From out of Albion, via the Daily Mail, came word that the humans are being heisted off cruise ships.
The problem has apparently become so Severe that there is now an outfit dedicated to it—the International Cruise Victims Association.
The Mail kicks off its piece regaling us with the breathless tale of a 63-year-old Britisher last seen quaffing cocktails on an Egyptian cruise. Then: nothing.
Today, more than five months on, Mr Halford, a bookseller from Milton Keynes, Buckinghamshire, remains missing, his fate unknown.
His case is far from unique. Over the past few years, there have been an alarming number of unexplained and unsolved disappearances on board cruise liners.
According to the U.S.-based International Cruise Victims Association, 165 people have gone missing at sea since 1995, with at least 13 this year alone—many of them from vessels popular with British holidaymakers.
The Mail notes that in a few cases, there are indicators that the missing deliberately decided to go over the side, as in “CCTV footage [from a Caribbean cruise that] shows the unnamed woman, who was on holiday with her husband, climbing over her cabin balcony in the early hours and falling into the sea.”
But such events appear to be rarities. For in most instances, those who vanish were, before they disappeared, considered to be shiny, happy people.
Wonders the Mail:
[W]hat is happening to all these passengers who simply vanish while at sea, never to be seen again?
Are they the victims of a sinister crime wave? Have they had a mishap at sea and fallen overboard, or perhaps chosen to take their own lives?
The sad fact is that, in many cases, no one knows.

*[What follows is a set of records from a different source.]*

O 5.632 5.615 0.016
O 7.931 -3.276 1.204
Ge 6.38 -2.192 1.334
O 5.178 -0.832 1.346
O 3.6 0.769 1.335
O 7.777 0.894 1.311
O 9.489 3.504 1.347
O 7.861 5.169 1.35
O 5.15 7.84 1.308
O 9.294 -0.819 1.38
Ge 2.359 2.064 1.405
Ge 6.447 2.218 1.393
Ge 10.86 2.195 1.386
O 5.147 3.543 1.358
O 3.518 5.19 1.364
Ge 6.524 6.514 1.397
Si 8.971 -2.335 2.398
O 7.453 -1.491 2.834
Ge 4.375 -0.026 2.817
Ge 8.644 0.268 2.76
Ge 8.667 4.317 2.812
Ge 4.365 4.395 2.83
O 5.667 1.358 2.878
O 10.056 1.364 2.874
O 3.113 2.988 2.929
O 7.328 2.973 2.873
O 5.695 5.72 2.877
O 10.026 5.663 2.862
O 2.984 7.341 2.878
O 7.328 7.353 2.878
Ge 4.412 8.491 2.928
O 0.866 3.175 3.924
O 7.764 0.837 4.206
O 3.413 0.876 4.176
Si 6.453 2.214 4.206
O 9.555 3.44 4.217
O 5.245 3.497 4.226
O 7.798 5.214 4.198
O 3.476 5.263 4.22
Si 2.177 6.518 4.239
Si 6.552 6.489 4.229
O 9.602 7.782 4.19
Si 2.379 2.265 4.313
Si 10.802 6.419 4.27
O 5.243 7.727 4.334
O 11.986 5.16 4.382
O 5.657 1.344 5.521
O 10.01 1.257 5.493
O 7.328 2.973 5.526
O 7.369 7.323 5.549
O 11.648 7.319 5.548
O 5.726 10.042 5.516
Ge 8.622 -0.024 5.619
O 3.018 3.075 5.606
Ge 8.656 4.324 5.611
Ge 4.38 4.405 5.623
O 5.736 5.673 5.565
O 9.936 5.708 5.6
O 2.965 7.312 5.583
Ge 8.686 8.648 5.617
Ge 4.326 8.703 5.668
O 7.841 0.829 7.045
Ge 6.499 2.167 6.985
O 0.797 3.46 7.031
Ge 2.149 6.489 7.01
Ge 6.506 6.53 7.02
Ge 10.818 6.503 7.043
Ge 6.507 10.825 7.036
O 5.164 3.507 7.06
O 9.455 3.49 7.083
O 3.548 5.189 7.078
O 7.833 5.178 7.062
O 9.489 7.839 7.087
O 5.149 7.866 7.097
O 3.507 9.524 7.124
O 7.847 9.495 7.056
O 1.332 5.545 8.311
O 3.068 3.056 8.407
O 7.302 3.105 8.378
Si 4.367 4.326 8.378
Si 8.587 4.347 8.373
Si 0.041 4.35 8.369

In comments inscribed by online readers of the Mail piece, we learn that the problem is more alarming than even the Mailpeople knew. Witness the words of a being monikered Susan, from Eastport, from out in the colonies:
I do known that a number of Navy personnel disappear from aircraft carriers every year. This is not made known of course.
The New York Times meanwhile informs us that pigs are disappearing in even greater numbers than humans.
This month, 150 pigs—each one weighing more than an average grown man—disappeared from a farm building in Lafayette [Minnesota] despite deadbolts on its doors. Farther north near Lake Lillian, 594 snorting, squealing hogs disappeared last month, whisked away in the dark.
And in Iowa, with added cover from the vast stretches of tall cornfields, pigs have been snatched, 20 or 30 at a time, from as many as eight facilities in the last few weeks, said the sheriff of Mitchell County, adding that among other challenges, the missing are difficult to single out.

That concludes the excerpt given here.